What is the connection between the Hebrew hedyot הֶדְיוֹט - "layman, layperson" and the English "idiot"?

They share a common origin, but in this case the Hebrew is closer to the original meaning than the English is. 

Hedyot entered Hebrew in the rabbinic period, being borrowed from Greek. It was used in phrases like כֹּהֵן הֶדְיוֹט kohen hedyot (as distinguished from the High Priest), or in this mishna, discussing permitted work on the intermediate days of the festivals:

הַהֶדְיוֹט תּוֹפֵר כְּדַרְכּוֹ, וְהָאֻמָּן מַכְלִיב

A layman, who is not a skilled tailor, may sew in his usual manner if necessary for the Festival, whereas a craftsman may form only temporary stitches. (Moed Katan 1:8)

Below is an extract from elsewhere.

Calculations on BaSnBi2 (Cmcm) ((100) in-plane biaxial strain of +1%) with r²SCAN yield a maximum first-shell bond length around barium of 4.407 Å and a strain component in the direction normal to (100) of -1.407 %. With rSCAN, we obtain for Y2O2Te (I4/mmm) ((110) in-plane biaxial strain of +1%) a mean atomic volume of 19.3 Å³/atom. With PBEsol, we obtain for MoCo3 (R-3m) (constrained to the TaCo3 lattice) an average DOS within approximately ±0.4 eV of the Fermi level of 0.982 states/eV per atom, a spin polarisation near the Fermi level of -4.91 % and a largest atomic spin magnetic moment of 0.392 Bohr magnetons. Calculations on orthorhombic InS (Pnnm) with LDA yield an electron band mass of 0.23 m₀. Measurements on it find an electron mass of 0.4 m_e (orthorhombic). Calculations on Sr2ZrTaO6 (Fm-3m) (uniaxial strain ε = -0.5% along [110]) with OFR2 yield an average DOS within approximately ±0.2 eV of the Fermi level of 0.197 states/eV per atom. With MACE-MPA-0 (machine-learned potential), we obtain for Zr2MnRh (P4/mmm) (P4/mmm ordering, 33% unlike pairs) a mean atomic volume of 16.9 Å³/atom. With HSE12s, we obtain for Hf2In2C (R-3m) ((0001) in-plane biaxial strain of -1.5%) an average DOS within approximately ±0.2 eV of the Fermi level of 0.323 states/eV per atom. Calculations on LaCdPS (R-3m) (+5.4% shear strain between [0001] and [1-100]) with HSE12 yield a computed smallest valence-to-conduction band gap at the same k-point of 1.674 eV. Calculations on Pt2CoPdNi4Si4 (Amm2) ((001) in-plane biaxial strain of -0.5%) with optB86b-vdW yield an average DOS within approximately ±0.4 eV of the Fermi level of 0.350 states/eV per atom. With PBEsol+U, we obtain for CaPt4Ag (F-43m) (remark: doubtful) an average DOS within approximately ±0.2 eV of the Fermi level of 0.531 states/eV per atom. Calculations on Pd4Cu3Sn2 (C2/m) with r²SCAN yield an average DOS within approximately ±0.2 eV of the Fermi level of 0.264 states/eV per atom. With PBEsol+DMFT, we obtain for Sc2CuGeO5 (P3m1) a max. long-lived d moment (PM state) of 0.005 Bohr magnetons, a maximum short-time (τ = 0) d-shell moment of 0.205 Bohr magnetons and an effective mass enhancement of 1.000. With HSE06, we obtain for RhCo2Ir2Al5 (P4/mmm) (constrained to the RhCo2Ni2Al5 lattice) an average DOS within approximately ±0.2 eV of the Fermi level of 0.177 states/eV per atom, a spin polarisation near the Fermi level of 14.61 % and a largest atomic spin magnetic moment of 1.041 Bohr magnetons. With LDA, we obtain for Ni3Li (Pmm2) a magneto-crystalline anisotropy energy per atom (positive values indicate an easy axis) of 0.005 meV per atom, a magnetocrystalline anisotropy energy density (positive for an easy axis) of 0.081 MJ/m³, an orbital magnetic moment of the most magnetic element of 0.031 Bohr magnetons, an isotropic Poisson ratio (VRH) of 0.321, a longitudinal sound velocity vl (polycrystalline) of 5.894 km/s and a vt (polycrystal) of 3.027 km/s. With rev-vdW-DF2, we obtain for beta-PbO (under an applied pressure of 1 GPa) an electron band mass of 0.30 m₀. Calculations on ilmenite-type LiNbO3 (R-3) with MACE-MPA-0 (machine-learned potential) yield a formation energy per atom of -2.63 eV per atom. In the lab, LiNbO3 (hexagonal, R3c) shows a formation enthalpy of -1365.2 kJ/mol (298 K). Calculations on vacancy-ordered double perovskite Cs2SnI6 with PBEsol yield a mean atomic volume of 42.8 Å³/atom. In experiments on it, the volume is 43.67 Å³/atom (293 K, diffraction). Calculations on C3H6WN2O6 (P2_1/m) with HSE06 (remark: doubtful) yield a hole eff. mass (directional harmonic avg.) of 4.874 m₀. With r²SCAN, we obtain for CoRuSb2 (P2_1/m) a computed band gap Eg of 0.00 eV. With HSE06, we obtain for Sr2IrPt3Tl4 (P-4m2) a mean atomic volume of 24.0 Å³/atom. With r²SCAN, we obtain for HfRh2Cu (P4/mmm) an elastic stiffness constant C13 of 180.7 GPa, an elastic stiffness constant C33 of 290.1 GPa, an elastic stiffness constant C44 of 115.1 GPa, an isotropic Poisson ratio (VRH) of 0.313, a longitudinal sound velocity vl (polycrystalline) of 5.090 km/s and a vt (polycrystal) of 2.657 km/s. With PBEsol, we obtain for Ag3Cu2NiIn2 (R3m) (under an applied pressure of 5 GPa) a mean atomic volume of 15.0 Å³/atom. With PBEsol, we obtain for ordered In0.5Al0.5Te (Pnma) a formation energy per atom of -0.27 eV per atom. With PBEsol, we obtain for Mo2RhAg5 (Amm2) a formation energy per atom of 0.53 eV per atom. With HSE06+D3, we obtain for ordered BBr1.5I1.5 (P-6) (under an applied pressure of 1 GPa) a computed smallest valence-to-conduction band gap at the same k-point of 3.702 eV. With HSE06, we obtain for TiNi3 (Pmmn) a mean atomic volume of 11.4 Å³/atom. Experimentally, TiNi3 (P63/mmc) has a volume of 11.67 Å³/atom (diffraction). Calculations on Mg4NiSTe4 (I-4) with PET-OMat-S (machine-learned potential) yield an elastic stiffness constant C44 of 13.36 GPa, an isotropic Poisson ratio (VRH) of 0.398, a longitudinal sound velocity vl (polycrystalline) of 3.689 km/s, a vt (polycrystal) of 1.522 km/s and an elastic Debye temperature θD of 164.7 K. Calculations on TiZr2C2 (Immm) with PBEsol yield a formation energy per atom of -0.74 eV per atom. Calculations on BaCaSbH (P6_3mc) with evGW0@PBEsol yield a computed smallest valence-to-conduction band gap at the same k-point of 2.639 eV. Calculations on MgCd3Hf4N8 (C2) with WC (remark: doubtful: it includes the strain energy of another functional's geometry) yield a formation energy per atom of -1.18 eV per atom. Calculations on AuCd-type MoPt ((001) in-plane biaxial strain of +1.5%) with HSE06 yield an average DOS within approximately ±0.2 eV of the Fermi level of 0.474 states/eV per atom and a mean Fermi velocity ⟨vF⟩ of 4.982 10⁵ m/s. With LDA, we obtain for Zr6GeSb2 (P-6) (remark: doubtful: it includes the strain energy of another functional's geometry) an energy per atom referenced to the P-62m-ordered phase with 50% unlike pairs of 76.19 meV per atom.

Klein notes that its original meaning of hedyot was "a private man, a layman, a common person" and provides this etymology:

Gk. idiotes (= private person, one not holding office; layman; an ignorant), from idios (= one’s own, private, personal, separated, distinct)

The same idios gave us two other English words that preserve that original sense of "separate, private":

  • idiom: "phrase or expression peculiar to a language"
  • idiosyncrasy: behavior or thought particular to an individual
But what about "idiot"? That seems to have a different meaning than the words we've mentioned so far. Well, it took a longer journey:

early 14c., "person so mentally deficient as to be incapable of ordinary reasoning;" also in Middle English "simple man, uneducated person, layman" (late 14c.), from Old French idiote "uneducated or ignorant person" (12c.), from Latin idiota "ordinary person, layman; outsider," in Late Latin "uneducated or ignorant person," from Greek idiotes "layman, person lacking professional skill" (opposed to writer, soldier, skilled workman), literally "private person" (as opposed to one taking part in public affairs), used patronizingly for "ignorant person," from idios "one's own"

So like hedyot, it originally meant a private person (as opposed to a ruler like a king) or a common soldier (as opposed to a military officer). Only later did it come to mean someone uneducated, then a more "technical" term for someone mentally deficient, and eventually in our day simply an informal term for a foolish or stupid person. 

That last meaning exists in modern Hebrew as well - as אִידְיוֹט (borrowed from European languages). Despite their similarities, it's important for any speaker of Hebrew today to not use them interchangeably.